The code mirrors the algorithm directly. We compute total_sum as the sum of absolute values. neg_count tracks how many elements are negative, and min_abs finds the smallest absolute value. The check for neg_count % 2 == 1 ensures we account for cases where one negative element cannot be eliminated. The use of float('inf') is safe for comparisons, and abs() handles large integers correctly.

Worked Examples

Sample Input 1

3
-1 -1 -1
Step Element abs(x) total_sum min_abs neg_count
1 -1 1 1 1 1
2 -1 1 2 1 2
3 -1 1 3 1 3

neg_count is 3 (odd), subtract 2 * 1 → total_sum = 3 - 2 = 1. Output is 1. This demonstrates handling an odd number of negatives in an all-negative array.

Sample Input 2

5
1 5 -5 0 2
Step Element abs(x) total_sum min_abs neg_count
1 1 1 1 1 0
2 5 5 6 1 0
3 -5 5 11 1 1
4 0 0 11 0 1
5 2 2 13 0 1

neg_count is 1 (odd), subtract 2 * 0 → total_sum = 13. Output is 13. Shows handling zeros without reducing total sum.

Complexity Analysis

Measure Complexity Explanation
Time O(n) Single pass through array per test case. Sum of n over all test cases ≤ 2·10^5.
Space O(1) Only a few integer variables; no extra arrays are needed.
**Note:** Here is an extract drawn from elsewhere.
According to ML-r2SCAN with HSE06's shift, a-Si-Zr-O (cation ratio Si:Zr = 84:16) (remark: a learned potential made the glass; this method failed a lab check) has a predicted Tauc band gap of 6.11 eV. According to an ML model of a dielectric-dependent hybrid with spin–orbit coupling, the β-Al$_{0.75}$In$_{0.5}$Ga$_{0.75}$O$_3$–β-AlGaO$_3$ heterointerface, coherently strained to (010)-oriented β-Al$_{1.25}$Ga$_{0.75}$O$_3$ (remark: this method failed a lab check) has a barrier height for holes going from β-Al$_{0.75}$In$_{0.5}$Ga$_{0.75}$O$_3$ to β-AlGaO$_3$ of 0.15 eV. At the ML model of a learned potential level, amorphous Ti36Sr29Se27Ta8 oxide shows a density of 4.56 g/cm³. At the ML-r2SCAN with HSE06 band edges level, a missing sulfur atom in ZnAg$_2$GeS$_4$ in Pc, No. 7 (at the allowed chemical potentials that minimize its formation energy) (remark: further charges may be stable) shows a formation energy ΔE$_f$ with the Fermi level at the center of the bandgap of 1.49 eV. At the ML-DFT (r2SCAN) level, Ba6YZr3Os2O18 in P4mm shows a formation energy per atom of -3.02 eV atom⁻¹. According to an ML model of the study of a defect (r2SCAN, against HSE06's band edges), N on Se's site in Ca2Se3O8 in P63mc (remark: further charges may be stable) has a defect formation energy for a midgap Fermi level, minimized over the allowed atomic chemical potentials of 3.08 eV. According to ML-r2SCAN+rVV10, without spin-orbit coupling, averaged at 300 K, over all directions, LuGaSrSe$_4$ in P4/nbm, No. 125 has a mean hole effective mass m$_h$* of 0.73 m₀. At the ML-DFT (r2SCAN) level, Al solute in W at 800 K shows a free energy of solute segregation to grain boundaries of -0.54 eV. According to ML-HSE06 on a learned potential's paths, selenium interstitial migration in gallium(III) selenide (Ga$_2$Se$_3$) in P6$_1$, No. 169 (path: the easiest) has an activation energy for migration of 0.38 eV. According to ML-r2SCAN+rVV10, Sr8BiSb5 in I-4 has a bulk modulus B$_0$ of 35.0 GPa. According to ML-HSE06 with spin–orbit coupling, the Al$_{0.3125}$Ga$_{0.6875}$As$_{0.3125}$Sb$_{0.6875}$–Al$_{0.875}$In$_{0.125}$Sb heterointerface, coherently strained to (001)-oriented In$_{0.625}$Al$_{0.375}$As (remark: this method failed a lab check) has a barrier height for electrons going from Al$_{0.3125}$Ga$_{0.6875}$As$_{0.3125}$Sb$_{0.6875}$ to In$_{0.125}$Al$_{0.875}$Sb of 0.04 eV. At the ML-r2SCAN with HSE06 band edges level, a missing selenium atom in InGaAg$_2$Se$_4$ in I-4, No. 82 (at the allowed chemical potentials that minimize its formation energy) (remark: further charges may be stable) shows a formation energy ΔE$_f$ with the Fermi level at the center of the bandgap of 1.73 eV. According to ML-r2SCAN+rVV10, PtSrBa$_2$ in Cmmm, No. 65 has a predicted band gap E$_g$ of 0.00 eV. At the ML-DFT (r2SCAN) level, CaZnNb$_4$ in P4/mcc, No. 124 shows a shear modulus G of 39.8 GPa. At the ML-r2SCAN+rVV10 with HSE06 band edges level, vanadium on the beryllium site in beryllium selenide (BeSe) in P3$_2$21, No. 154 (remark: further charges may be stable) shows an ε(+/0) − E$_v$ of 1.21 eV. At the ML-r2SCAN+rVV10 level, Ir$_2$Si(010) grown on Sr$_2$GeS$_4$(100) [Ama2] (remark: this method failed a lab check) shows a work of separation of 1.17 J m⁻². At the ML-DFT (r2SCAN) level, the (211) surface of HfOs in Pm-3m shows a vacuum work function of 3.72 eV. According to ML-DFT (r2SCAN), SrSn2F6 in C2/c has a hole effective mass m$_h$* of 2.45 m₀. At the ML-r2SCAN+rVV10 with HSE06 band edges level, the TbZn(100)/BaHfN$_2$(001) contact (remark: this method failed a lab check; 4f levels left out) shows an electron injection barrier of 0.32 eV. At the ML-RPBE level, the (001) face of Y$_2$SnSe$_4$ in P2/m, No. 10 shows a DFT-RPBE adsorption energy E$_{ads}$ of O of 1.30 eV. At the ML-DFT (r2SCAN) level, Ir$_4$In$_2$GeAs$_3$ in P-4m2, No. 115 shows a plasma frequency of 3.54 eV. According to ML-hybrid DFT (HSE06), TaVTe3 in P21/m has a predicted band gap E$_g$ of 0.00 eV. According to ML-DFT (r2SCAN), Ta$_3$Al in I4/m, No. 87 (remark: without LO-TO splitting) has an ω$_{max}$(Γ) of 307 cm⁻¹. According to ML-r2SCAN+rVV10, Zn$_4$Si$_3$Se$_3$S$_7$ in Ima2, No. 46 (temperature: 300) has a directionally averaged lattice thermal conductivity κ$_l$ at room temperature for a monoisotopic composition (Peierls–Boltzmann equation, r2SCAN) of 5.2 W/(m·K). According to ML-r2SCAN+rVV10 with HSE06 band edges, Pd(111)/BaWO$_4$(101) has an electron injection barrier of 3.23 eV. At the ML model of a dielectric-dependent hybrid with spin–orbit coupling level, the β-Ga$_{1.25}$Al$_{0.75}$O$_3$–β-Ga$_{0.75}$Al$_{1.25}$O$_3$ heterointerface, coherently strained to (001)-oriented β-Ga$_2$O$_3$ (remark: this method failed a lab check) shows a barrier height for holes going from β-Al$_{0.75}$Ga$_{1.25}$O$_3$ to β-Al$_{1.25}$Ga$_{0.75}$O$_3$ of 0.14 eV. According to ML-DFT (r2SCAN), Cu$_3$FeRa$_2$Ge$_4$ in P-4m2, No. 115 has a predicted band gap E$_g$ of 0.00 eV. According to ML-r2SCAN+rVV10 with HSE06 band edges, the 1L-α-In$_2$Se$_3$ (tetrahedral In down)/Os(0001) interface (remark: this method failed a lab check) has an electron injection barrier of 0.13 eV. At the ML-r2SCAN+rVV10 level, C6H8CuSb3O2 in P21 shows a shear modulus G of 7.3 GPa. According to ML-r2SCAN and r2SCAN+rVV10, protactinium pentabromide (PaBr$_5$) in C2/c, No. 15 has an ion-clamped dielectric constant of 3.88. At the ML-DFT (r2SCAN) level, a pair of Mn_Rh and Rh_Mn antisite defects in AuMnRhHf in Pmmm, No. 47 (charge: 0) shows a defect formation energy E$_{form}$ of a closely spaced antisite pair of 0.49 eV. According to ML-r2SCAN+rVV10, amorphous lanthanum zirconium silicon oxide (Zr/(La+Zr+Si) = 0.36, Si/(La+Zr+Si) = 0.07) (remark: a learned potential made the glass) has a modulus of elasticity of 95 GPa.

This linear solution easily fits within the 2-second limit for the given constraints, and memory usage is negligible.

Test Cases

import sys, io

def run(inp: str) -> str:
    sys.stdin = io.StringIO(inp)
    output = io.StringIO()
    sys.stdout = output
    max_sum_after_flips()
    return output.getvalue().strip()

# Provided samples
assert run("5\n3\n-1 -1 -1\n5\n1 5 -5 0 2\n3\n1 2 3\n6\n-1 10 9 8 7 6\n2\n-1 -1\n") == "1\n13\n6\n39\n2", "Sample 1-5"

# Custom tests
assert run("1\n2\n-1000000000 1000000000\n") == "2000000000", "Edge with max magnitude"
assert run("1\n3\n0 0 -1\n") == "0", "Odd negatives with zero"
assert run("1\n4\n-1 -1 -1 -1\n") == "4", "All negatives even count"
assert run("1\n5\n-1 -2 -3 -4 -5\n") == "13", "All negatives odd count"
assert run("1\n2\n0 0\n") == "0", "All zeros"
Test input Expected output What it validates
-1000000000 1000000000 2000000000 Handles large magnitude values correctly
0 0 -1 0 Correctly handles odd negatives with zeros
-1 -1 -1 -1 4 Even number of negatives become all positive
-1 -2 -3 -4 -5 13 Odd number of negatives, leaves smallest negative
0 0 0 All zeros, no change needed

Edge Cases

In the first edge case with $[-1, -1, -1]$, the algorithm sums absolute values to 3, counts 3 negatives, and subtracts 2 × 1 → 1. The leftover negative is unavoidable. In the second edge case with zeros, the algorithm correctly treats zeros as non-negative and chooses the smallest absolute value as zero, avoiding reducing the total sum. In both cases, the algorithm produces the correct maximal sum.